Dump offline model data.

You need to prepare the dump data of offline models running on GPU and NPU.

Compare dump data precision by running the following command.

msprobe compare -m offline_data -tp ./data/target_path -gp ./data/golden_path -fr ./data/fusion_rule.json

Output Description

By default, the comparison result file result_{timestamp}.csv is generated in the path where the comparison command is executed.

Comparison Result File Description

Example of result_{timestamp}.csv:

offline_data_compare_result_1

offline_data_compare_result_2

Parameter	Description
Index	ID of an operator in a network model.
OpSequence	Sequence in which an operator runs during comparison on some operators. That is, ID of the operator in the network-wide information file specified by -fr.
OpType	Operator type.

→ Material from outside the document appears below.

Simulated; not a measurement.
{"formula": "Cs3Tl3VBr8", "space_group": "R-3m", "property": "magnetic ordering temperature, exchange couplings and magnons", "method": {"name": "r²SCAN+U+rVV10 (U = 1 eV on V) fit to collinear orders' energies, with a classical Monte Carlo", "program": "The DFT code and UppASD 6.0.2", "known_error": "On oxides and fluorides with a U it was mostly too low, and came within a quarter of the measured ordering temperature for 7 of 9 in our first test but only 1 of 11 in a second, where it gave 0.1 to 2 times the measured one, and it was far too high for a ferromagnetic iodide."}, "notes": ["These values belong to the calculated collinear order, which may well not be the real one, and another order would have others.", "The couplings are from the energies of collinear orders, with the relaxed crystal held. 6 runs were made, in cells of up to 30 atoms. The k-meshes have 8 to 16 points.", "The Curie–Weiss temperature is much rougher than an ordering temperature, and can have the wrong sign where couplings compete.", "A coupling's neighbours are the number of such pairs that an atom of its first site has, on average.", "With the same couplings, quantum spins S would have mean-field and Curie–Weiss temperatures (S + 1)/S times as large as these classical ones.", "With a U the couplings and magnons may still be too strong. Classical spins order too low, which can hide that in the temperature.", "The values leave out spin–orbit coupling.", "The remaining notes are on the crystal's structure and ground state.", "In our tests on five chlorides and bromides, the gap in r²SCAN with a U was up to 1.5 eV too narrow.", "With spin–orbit coupling a gap in r²SCAN+U+rVV10 is usually too narrow, so it needn't be nearer the real one than the gap without.", "r²SCAN+U+rVV10 can choose the wrong magnetic order, or give one to a crystal that really has none."], "caution": "Some of these results are doubtful; see the notes after them.", "values": {"neel_temperature_K": 0.97, "mean_field_temperature_K": 1.3, "curie_weiss_temperature_K": -1.3, "model_keeps_the_order": true, "magnon_bandwidth_meV": 0.23, "mean_spins_with_what_they_induce_μB": {"V": 3.0}, "chief_couplings": [{"pair": "V–V", "distance_Å": 9.32, "neighbours": 6, "spins": "opposed", "J_meV": -0.06}]}, "structure": {"cell": {"a": 9.854, "c": 22.157}, "sites": [["Cs", "9d", 0.5, 0, 0.5], ["Tl", "9e", 0.5, 0, 0], ["V", "3b", 0, 0, 0.5], ["Br", "6c", 0, 0, 0.2587], ["Br", "18h", 0.1291, 0.8709, 0.5712]], "relaxed_in": "r²SCAN+U+rVV10 (U = 1 eV on V)", "starting_structure": "a calculated one from the Alexandria database"}, "ground_state": {"method": "r²SCAN+U+rVV10", "program": "dft", "energy_above_hull_meV_per_atom": 89, "magnetic_order": "antiferromagnetic", "kind_of_order_is_decided_in_this_method": false}, "notes_on_the_results": {"notes": ["They are fitted to E = −Σ J e·e over pairs of unit vectors, so a positive J favours parallel spins. There is 1 coupling, out to 9.3 Å, which takes in those of longer bonds. The fit misses the energies by 0.02 meV per spin, where those energies span 0.35 meV per spin.", "All of one atom's couplings add up to: V +0.35 meV. In such a sum each counts as positive where it favours this order. In the model, parallel spins lie 0.35 meV per spin above this order, with the structure held.", "In the model this order is stable against every small turn, so no spiral, canting or other order lies lower.", "The order's stiffness depends on distant couplings, which stand in for all longer ones, so the Monte Carlo's figure is rough.", "The magnons are from linear spin-wave theory without anisotropy, and long waves travel at 0.26 km/s in the fastest direction and 0.14 in the slowest. But the long waves depend too much on distant couplings for that to be given as a value.", "The remaining notes are on the crystal's structure and ground state.", "The magnetic order is undecided, since the lowest states are too close to rank with confidence. The spins lie 9.3 Å or more apart and hardly couple, so they would be paramagnetic at all but the lowest temperatures.", "The gap depends on the order: in r²SCAN+U+rVV10 and on the same k-points, another state, with a net moment of 3.0 μB per formula unit, has a gap that is 0.09 eV narrower.", "The ground state's band edges weren't searched for again with spin–orbit coupling, so its gap with that may be too wide."]}, "run_times": {"this_property": ["r²SCAN+U+rVV10 single point, 6 runs (30 atoms, spin-polarised): from 14 s (8 k-points) to 38 s (15 k-points) on 16 vCPUs (Intel Xeon), summing to 2.3 min.", "UppASD, classical Heisenberg Monte Carlo temperature scan with the model's ground state and spin waves (2 spins and 6 couplings per cell, supercells of some thousands of spins): 18 s on 16 vCPUs (AMD EPYC).", "Together these used 42 vCPU-minutes."]}}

It is used to obtain the operator type when -fr is specified.
NPUDump	Operator name of the My Output model.
DataType	Data type of operators on the NPU Dump side.
Address	Memory address of the dump tensor, which detects memory faults of an operator. The address can be extracted only for network-wide comparison of dump data files generated during network running on the Ascend AI Processor.
GroundTruth	Operator name of the Ground Truth model.
DataType	Data type of operators on the Ground Truth side.
TensorIndex	Input ID and output ID of the operator that generates the dump data based on the Ascend AI Processor.
Shape	Shape of the compared tensor.
OverFlow	Overflow operator. YES indicates that overflow occurs on an operator. NO indicates that no overflow occurs on the operator. NaN indicates that overflow detection is not performed. This option is displayed when -overflow_detection is set.
CosineSimilarity	Result of the cosine similarity comparison. The value ranges from -1 to 1. A value closer to 1 indicates higher similarity.
MaxAbsoluteError	Result of the maximum absolute error comparison. The value ranges from 0 to infinity. A value closer to 0 indicates higher similarity.
AccumulatedRelativeError	Result of the accumulated relative error comparison. The value ranges from 0 to infinity. A value closer to 0 indicates higher similarity.
RelativeEuclideanDistance	Result of the Euclidean relative distance comparison. The value ranges from 0 to infinity. A value closer to 0 indicates higher similarity.
KullbackLeiblerDivergence	Result of the Kullback-Leibler divergence comparison. The value ranges from 0 to infinity. The smaller the Kullback-Leibler divergence, the closer the approximate distribution is to the true distribution.
StandardDeviation	Result of the standard deviation comparison. The value ranges from 0 to infinity. The smaller the standard deviation is, the smaller the dispersion is, and the closer the value is to the average value.
MeanAbsoluteError	Mean absolute error. The value ranges from 0 to infinity. If values of both MeanAbsoluteError and RootMeanSquareError are close to 0, the measured value is more approximate to the actual value. If the value of MeanAbsoluteError is close to 0, a larger value of RootMeanSquareError indicates that some values are excessively large. A larger value of MeanAbsoluteError and RootMeanSquareError value equal to or approximate to that of MeanAbsoluteError indicate that the overall deviation is more centralized. A larger value of MeanAbsoluteError and RootMeanSquareError value larger than that of MeanAbsoluteError indicate that the overall deviation exists and its distribution is scattered. Other situations do not exist because "RootMeanSquareError ≥ MeanAbsoluteError" is always true.
RootMeanSquareError	Root mean square error. The value ranges from 0 to infinity. If values of both MeanAbsoluteError and RootMeanSquareError are close to 0, the measured value is more approximate to the actual value. If the value of MeanAbsoluteError is close to 0, a larger value of RootMeanSquareError indicates that some values are excessively large. A larger value of MeanAbsoluteError and RootMeanSquareError value equal to or approximate to that of MeanAbsoluteError indicate that the overall deviation is more centralized. A larger value of MeanAbsoluteError and RootMeanSquareError value larger than that of MeanAbsoluteError indicate that the overall deviation exists and its distribution is scattered. Other situations do not exist because "RootMeanSquareError ≥ MeanAbsoluteError" is always true.
MaxRelativeError	Max. relative error. The value ranges from 0 to infinity. A value closer to 0 indicates higher similarity.
MeanRelativeError	Mean relative error. The value ranges from 0 to infinity. A value closer to 0 indicates higher similarity.
CompareFailReason	Cause of the comparison failure. If the cosine similarity is 1, check whether the input or output shapes of the operator are empty or all 1. If the input or output shapes of the operator are empty or all 1, the input or output of the operator is a scalar. In this case, the following message is displayed: "this tensor is scalar."